He inspired me to study American Sign Language (ASL)!  I have the romantic notion that a standardized form of communication, rich from two centuries of repetition and human engagement, is sure to hold special resonance — even for a pet.  I watched Children of a Lesser God, and read the fascinating history of ASL…and was so excited to find an online resource for learning signs.  That kitten Sky did not seem as keen on the project as I was didn’t matter.  That my signing lists more toward the Koko the Gorilla-end of the continuum than the Marlee Matlin-end didn’t matter either.

The grace and flow of sign language can be beautiful — and the individual signs (i.e., words) are often delightfully evocative.  The word LEARN, for example:  the left hand, flat, palm up, represents an open book.  See it?  With your right hand, pluck out an exquisite nugget of knowledge from that book and deposit it straight into your brain via your forehead!  (Ah, if only…!)

You already know some signs.  DRIVE and CAR are the same sign; you can easily guess it.  And how would you sign CRAZY?….Right!  (Okay, please stop doing that one now.)  But many signs — classified as “opaque” — are way beyond guessing.  For example, if you were to try to indicate CHIN by pointing with a slightly-bent forefinger at your chin, a person fluent in ASL would be confused:  what exactly are you trying to say about FINLAND?

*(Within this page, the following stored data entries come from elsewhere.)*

Relaxed surfaces of CaIr4Zn8 (I4/mmm)

Miller indices refer to the conventional cell with roughly a = 8.7 Å, c = 5.6 Å. A slab's termination, or an adsorbate's site, needn't be the most stable one. Unless it was free, the lattice is the bulk crystal's, which may come from another functional.

A (100) slab (2 Ca, 8 Ir and 16 Zn atoms), relaxed in RPBE with the first 12 atoms held:
26
Lattice="5.6408 0 0 0 8.7455 0 0 0 22.2471" pbc="T T F"
Ca 0 0 10.364
Zn 2.82 2.029 10.364
Zn 0 2.854 10.364
Zn 0 5.891 10.364
Zn 2.82 6.716 10.364
Zn 2.82 4.373 11.883
Zn 2.82 0 12.393
Ir 1.41 2.186 12.551
Ir 4.231 2.186 12.551
Ir 1.41 6.559 12.551
Ir 4.231 6.559 12.551
Zn 0 4.373 12.708
Zn 0 0 7.465
Zn 0 4.373 7.918
Zn 2.82 0 8.02
Zn 2.82 4.373 8.153
Ir 1.363 2.147 8.285
Ir 4.277 2.147 8.285
Ir 1.363 6.599 8.285
Ir 4.277 6.599 8.285
Zn 0 0 13.246
Zn 2.82 1.326 14.687
Zn 0 2.486 14.741
Ca 2.82 4.373 14.739
Zn 0 6.26 14.741
Zn 2.82 7.419 14.687

A (100) slab (2 Ca, 8 Ir and 16 Zn atoms), relaxed in RPBE with the first 13 atoms held:
26
Lattice="5.6408 0 0 0 8.7455 0 0 0 22.2471" pbc="T T F"
Zn 0 0 6.215
Zn 0 4.373 6.668
Zn 2.82 0 6.77
Zn 2.82 4.373 6.903
Ir 1.363 2.147 7.035
Ir 4.277 2.147 7.035
Ir 1.363 6.599 7.035
Ir 4.277 6.599 7.035
Ca 0 0 9.114
Zn 2.82 2.029 9.114
Zn 0 2.854 9.114
Zn 0 5.891 9.114
Zn 2.82 6.716 9.114
Zn 2.82 4.373 10.646
Zn 2.82 0 11.017
Ir 1.405 2.197 11.329
Ir 4.236 2.197 11.329
Ir 1.405 6.549 11.329
Ir 4.236 6.549 11.329
Zn 0 4.373 11.392
Zn 0 0 12.01
Zn 2.82 1.303 13.401
Zn 2.82 7.443 13.401
Zn 0 2.541 13.507
Ca 2.82 4.373 13.5
Zn 0 6.205 13.507

A (100) slab (2 Ca, 8 Ir and 16 Zn atoms), relaxed in RPBE with the first 13 atoms held:
26
Lattice="5.6408 0 0 0 8.7455 0 0 0 22.2471" pbc="T T F"
Zn 2.82 1.326 6.31
Zn 0 2.486 6.256
Ca 2.82 4.373 6.258
Zn 0 6.26 6.256
Zn 2.82 7.419 6.31
Zn 0 0 7.751
Zn 0 4.373 8.289
Ir 1.41 2.186 8.446
Ir 4.231 2.186 8.446
Ir 1.41 6.559 8.446
Ir 4.231 6.559 8.446
Zn 2.82 0 8.604
Zn 2.82 4.373 9.114
Zn 0 2.876 10.618
Zn 0 5.869 10.618
Ca 0 0 10.694
Zn 2.82 2.077 10.652
Zn 2.82 6.668 10.652
Ir 1.356 2.147 12.72
Ir 4.285 2.147 12.72
Ir 1.356 6.599 12.72
Ir 4.285 6.599 12.72
Zn 2.82 4.373 12.848
Zn 2.82 0 12.983
Zn 0 4.373 13.082
Zn 0 0 13.574

A (100) slab with O added as an adsorbate (4 Ca, 16 Ir, 1 O and 32 Zn atoms), relaxed in RPBE with the first 26 atoms held:
53
Lattice="5.6408 8.7455 0 -5.6408 8.7455 0 0 0 22.2471" pbc="T T F"
Zn 0 0 6.215
Zn 0 8.746 6.215
Zn 0 4.373 6.668
Zn 0 13.118 6.668
Zn -2.82 8.746 6.77
Zn 2.82 8.746 6.77
Zn -2.82 4.373 6.903
Zn 2.82 4.373 6.903
Ir -1.363 2.147 7.035
Ir 1.363 2.147 7.035
Ir -1.363 6.599 7.035
Ir 1.363 6.599 7.035
Ir -1.363 10.892 7.035
Ir 1.363 10.892 7.035
Ir -1.363 15.344 7.035
Ir 1.363 15.344 7.035
Ca 0 0 9.114
Zn 0 2.854 9.114
Zn 0 5.891 9.114
Zn -2.82 6.716 9.114
Zn 2.82 6.716 9.114
Ca 0 8.746 9.114
Zn -2.82 10.775 9.114
Zn 2.82 10.775 9.114
Zn 0 11.6 9.114
Zn 0 14.637 9.114
Zn -2.817 13.119 11.004
Zn 2.817 13.119 11.004
Zn -2.818 8.754 11.069
Zn 2.818 8.754 11.069
Ir -1.394 2.179 11.343
Ir 1.394 2.179 11.343
Ir -1.402 6.578 11.345
Ir 1.402 6.578 11.345
Ir -1.395 10.925 11.304
Ir 1.395 10.925 11.304
Ir -1.396 15.309 11.28
Ir 1.396 15.309 11.28
Zn 0 4.381 11.367
Zn 0 13.118 11.43
Zn 0 17.439 11.931
Zn 0 8.766 12.005
Zn -2.921 7.318 13.378
Zn 2.921 7.318 13.378
Zn -2.765 10.233 13.419
Zn 2.765 10.233 13.419
Zn 0 1.971 13.54
Zn 0 6.619 13.537
Zn 0 11.116 13.496
Zn 0 15.121 13.479
Ca -1.974 4.417 14.061
Ca 1.974 4.417 14.061
O 0 5.012 14.66

A (100) slab with O added as an adsorbate (4 Ca, 16 Ir, 1 O and 32 Zn atoms), relaxed in RPBE with the first 26 atoms held:
53
Lattice="5.6408 8.7455 0 -5.6408 8.7455 0 0 0 22.2471" pbc="T T F"
Zn 0 0 6.215
Zn 0 8.746 6.215
Zn 0 4.373 6.668
Zn 0 13.118 6.668
Zn -2.82 8.746 6.77
Zn 2.82 8.746 6.77
Zn -2.82 4.373 6.903
Zn 2.82 4.373 6.903
Ir -1.363 2.147 7.035
Ir 1.363 2.147 7.035
Ir -1.363 6.599 7.035
Ir 1.363 6.599 7.035
Ir -1.363 10.892 7.035
Ir 1.363 10.892 7.035
Ir -1.363 15.344 7.035
Ir 1.363 15.344 7.035
Ca 0 0 9.114
Zn 0 2.854 9.114
Zn 0 5.891 9.114
Zn -2.82 6.716 9.114
Zn 2.82 6.716 9.114
Ca 0 8.746 9.114
Zn -2.82 10.775 9.114
Zn 2.82 10.775 9.114
Zn 0 11.6 9.114
Zn 0 14.637 9.114
Zn -2.794 4.373 10.904
Zn 2.794 4.373 10.904
Zn -2.82 8.745 11.055
Zn 2.82 8.745 11.055
Ir -1.39 2.171 11.305
Ir 1.39 2.171 11.305
Ir -1.39 6.574 11.306
Ir 1.39 6.574 11.306
Ir -1.406 10.93 11.321
Ir 1.406 10.93 11.321
Ir -1.406 15.305 11.321
Ir 1.406 15.305 11.321
Zn 0 4.373 11.429
Zn 0 13.118 11.36
Zn 0 8.748 12.007
Zn 0 17.489 12.005
Zn -2.79 7.345 13.393
Zn 2.79 7.345 13.393
Zn -2.852 10.145 13.392
Zn 2.852 10.145 13.392
Zn 0 2.426 13.496
Zn 0 6.319 13.497
Zn 0 11.058 13.49
Zn 0 15.183 13.491
Ca -2.175 13.118 13.875
Ca 2.175 13.118 13.875
O 0 13.109 14.307

A (100) slab (4 Ca, 16 Ir and 32 Zn atoms), relaxed in RPBE with the first 26 atoms held:
52
Lattice="5.6408 8.7455 0 -5.6408 8.7455 0 0 0 22.2471" pbc="T T F"
Zn 0 0 6.215
Zn 0 8.746 6.215
Zn 0 4.373 6.668
Zn 0 13.118 6.668
Zn -2.82 8.746 6.77
Zn 2.82 8.746 6.77
Zn -2.82 4.373 6.903
Zn 2.82 4.373 6.903
Ir -1.363 2.147 7.035
Ir 1.363 2.147 7.035
Ir -1.363 6.599 7.035
Ir 1.363 6.599 7.035
Ir -1.363 10.892 7.035
Ir 1.363 10.892 7.035
Ir -1.363 15.344 7.035
Ir 1.363 15.344 7.035
Ca 0 0 9.114
Zn 0 2.854 9.114
Zn 0 5.891 9.114
Zn -2.82 6.716 9.114
Zn 2.82 6.716 9.114
Ca 0 8.746 9.114
Zn -2.82 10.775 9.114
Zn 2.82 10.775 9.114
Zn 0 11.6 9.114
Zn 0 14.637 9.114
Zn -2.82 4.373 10.65
Zn 2.82 4.373 10.65
Zn -2.82 8.745 11.027
Zn 2.82 8.745 11.027
Ir -1.408 2.198 11.328
Ir 1.408 2.198 11.328
Ir -1.408 6.547 11.328
Ir 1.408 6.547 11.328
Ir -1.408 10.944 11.329
Ir 1.408 10.944 11.329
Ir -1.408 15.293 11.329
Ir 1.408 15.293 11.329
Zn 0 4.372 11.392
Zn 0 13.118 11.391
Zn 0 -0.001 12.007
Zn 0 8.746 12.007
Zn -2.819 7.447 13.406
Zn 2.819 7.447 13.406
Zn -2.821 10.043 13.406
Zn 2.821 10.043 13.406
Zn 0 2.528 13.505
Ca -2.82 4.372 13.498
Ca 2.82 4.372 13.498
Zn 0 6.216 13.504
Zn 0 11.277 13.505
Zn 0 14.959 13.505

A (100) slab with OH added as an adsorbate (4 Ca, 1 H, 16 Ir, 1 O and 32 Zn atoms), relaxed in RPBE with the first 26 atoms held:
54
Lattice="5.6408 8.7455 0 -5.6408 8.7455 0 0 0 22.2471" pbc="T T F"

Pantomime shooting yourself in the head with a gun = MOUNTAIN DEW.  (You’re welcome.)

I’M HAPPY I MET YOU, we sign to Sky, just the way Lily Tomlin taught Keith Carradine in Nashville.  BEAUTIFUL, BEAUTIFUL SKY:  that one is a lovely, swirling-sweeping dance for the right hand.  Obviously, Sky doesn’t understand these signs, but he sees that we are connecting with him…and our facial expressions tell him the rest.

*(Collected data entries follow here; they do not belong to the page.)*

Ru 4.327 -3.197 13.385
Ru 7.032 -3.196 13.382
Ru 1.624 1.065 13.382
Ru 4.326 1.065 13.383
Ru 7.031 1.065 13.384
Ru 9.736 1.066 13.385
Ru 4.326 5.329 13.383
Ru 7.031 5.328 13.384
Ru 7.029 -5.328 14.946
Ru 4.329 3.197 14.947
Ru 4.325 -5.328 14.956
Ru 1.624 -1.066 14.955
Ru 4.326 -1.066 14.955
Ru 7.032 -1.065 14.955
Ru 9.734 -1.065 14.955
Ru 7.033 3.197 14.955
Ru 5.677 -7.459 15.729
Ru 2.975 -3.198 15.736
Ru 5.677 -3.197 15.729
Ru 8.383 -3.197 15.735
Ru 2.975 1.066 15.735
Ru 5.681 1.066 15.729
Ru 8.383 1.067 15.736
Ru 5.681 5.328 15.729
Ru 5.682 -5.328 17.283
Ru 2.975 -1.072 17.285
Ru 5.679 -1.066 17.282
Ru 8.384 -1.059 17.285
Ru 2.974 3.197 17.293
Ru 5.676 3.197 17.284
Ru 8.383 3.197 17.278
Ru 5.679 7.46 17.282
Ru 4.328 -3.203 18.066
Ru 7.027 -3.182 18.064
Ru 1.619 1.051 18.064
Ru 4.331 1.051 18.064
Ru 7.03 1.071 18.067
Ru 9.736 1.071 18.066
Ru 4.331 5.343 18.064
Ru 7.03 5.323 18.067
Ru 4.332 -5.328 19.638
Ru 6.982 -5.328 19.561
Ru 1.605 -1.093 19.632
Ru 4.345 -1.093 19.631
Ru 7.013 -1.038 19.632
Ru 9.753 -1.038 19.631
Ru 4.376 3.197 19.56
Ru 7.026 3.197 19.638
Ru 5.695 -7.457 20.426
Ru 2.975 -3.196 20.418
Ru 5.695 -3.2 20.426
Ru 8.383 -3.106 20.361
Ru 2.975 0.975 20.361
Ru 5.663 1.069 20.426
Ru 8.383 1.065 20.418
Ru 5.663 5.325 20.426

A guest at one site (Ru143Y), relaxed in r2SCAN with the slip held:
144
Lattice="5.4086 -8.5252 0 5.4086 8.5252 0 0.2704 0 21.2724" pbc="T T T"
Ru 2.702 -1.083 0.741
Ru 5.411 -1.048 0.741
Ru 8.11 -1.048 0.741
Ru 5.401 3.197 0.722
Ru 8.12 3.197 0.722
Ru 5.411 7.442 0.741
Ru 5.366 -5.328 0.801
Ru 2.746 3.197 0.8
Ru 4.056 -3.188 1.519
Ru 6.761 -3.204 1.486
Ru 1.352 1.073 1.486
Ru 4.057 1.056 1.52
Ru 6.761 1.064 1.509
Ru 9.464 1.057 1.519
Ru 4.057 5.338 1.52
Ru 6.761 5.33 1.509
Ru 4.048 -5.328 3.062
Ru 6.761 -5.328 3.059
Ru 1.352 -1.06 3.058
Ru 4.057 -1.066 3.071
Ru 6.761 -1.071 3.058
Ru 9.465 -1.065 3.071
Ru 4.065 3.197 3.062
Ru 6.76 3.197 3.073
Ru 5.408 -7.46 3.845
Ru 2.7 -3.195 3.849
Ru 5.408 -3.197 3.845
Ru 8.114 -3.197 3.845
Ru 2.705 1.065 3.845
Ru 5.413 1.063 3.848
Ru 8.108 1.063 3.849
Ru 5.413 5.331 3.848
Ru 5.406 -5.328 5.42
Ru 2.705 -1.064 5.416
Ru 5.408 -1.067 5.416
Ru 8.114 -1.067 5.416
Ru 2.706 3.197 5.42
Ru 5.408 3.197 5.413
Ru 8.113 3.197 5.415
Ru 5.408 7.461 5.416
Ru 4.057 -3.196 6.207
Ru 6.76 -3.198 6.208
Ru 1.352 1.066 6.208
Ru 4.056 1.066 6.206
Ru 6.761 1.066 6.208
Ru 9.466 1.065 6.207
Ru 4.056 5.328 6.206
Ru 6.761 5.328 6.208
Ru 4.056 -5.328 7.678
Ru 6.761 -5.328 7.678
Ru 1.352 -1.064 7.681
Ru 4.057 -1.065 7.679
Ru 6.761 -1.067 7.681
Ru 9.465 -1.066 7.679
Ru 4.057 3.197 7.678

He learned FOOD so quickly!  And the other two cats learned it as well.  (Genius cats!  I knew it!)  In fact, after calling three cats to two meals a day for the last four years, I have distractedly signed FOOD FOOD to my husband Robert as a way of announcing that our dinner is ready.

PLAY, I sign, and Sky looks around for his favorite toy mouse.  RAIN RAIN RAIN has unique meaning for him — approximately this:  Yvonne is going to do some laundry now, so if I jump up onto the dryer, she and I can watch the washing machine fill with water and bubbles!  Which is very relaxing, by the way. (I don’t get to the beach too often.)

We had to make up our own sign for NO, because the ASL one didn’t work.  Ours doesn’t work, either — but at least it’s more satisfyingly dramatic and emotive…and possibly provides some aerobic benefit, since we do it so vigorously and so often.

Oh, Sky knows what NO means, and he knows that we know that he knows.  He simply can’t imagine that NO could ever possibly have anything to do with him.  He doesn’t take it personally.  Like any wild thing, he never bothers to worry about our disapproval; he has no concept of “bad” or “wrong” as they might apply to himself or his adventures.  In the same way we observe that dark clouds sometimes hang heavy and low in the sky (the clouds’ business, not ours), he simply notices that Yvonne and Robert are sometimes displeased.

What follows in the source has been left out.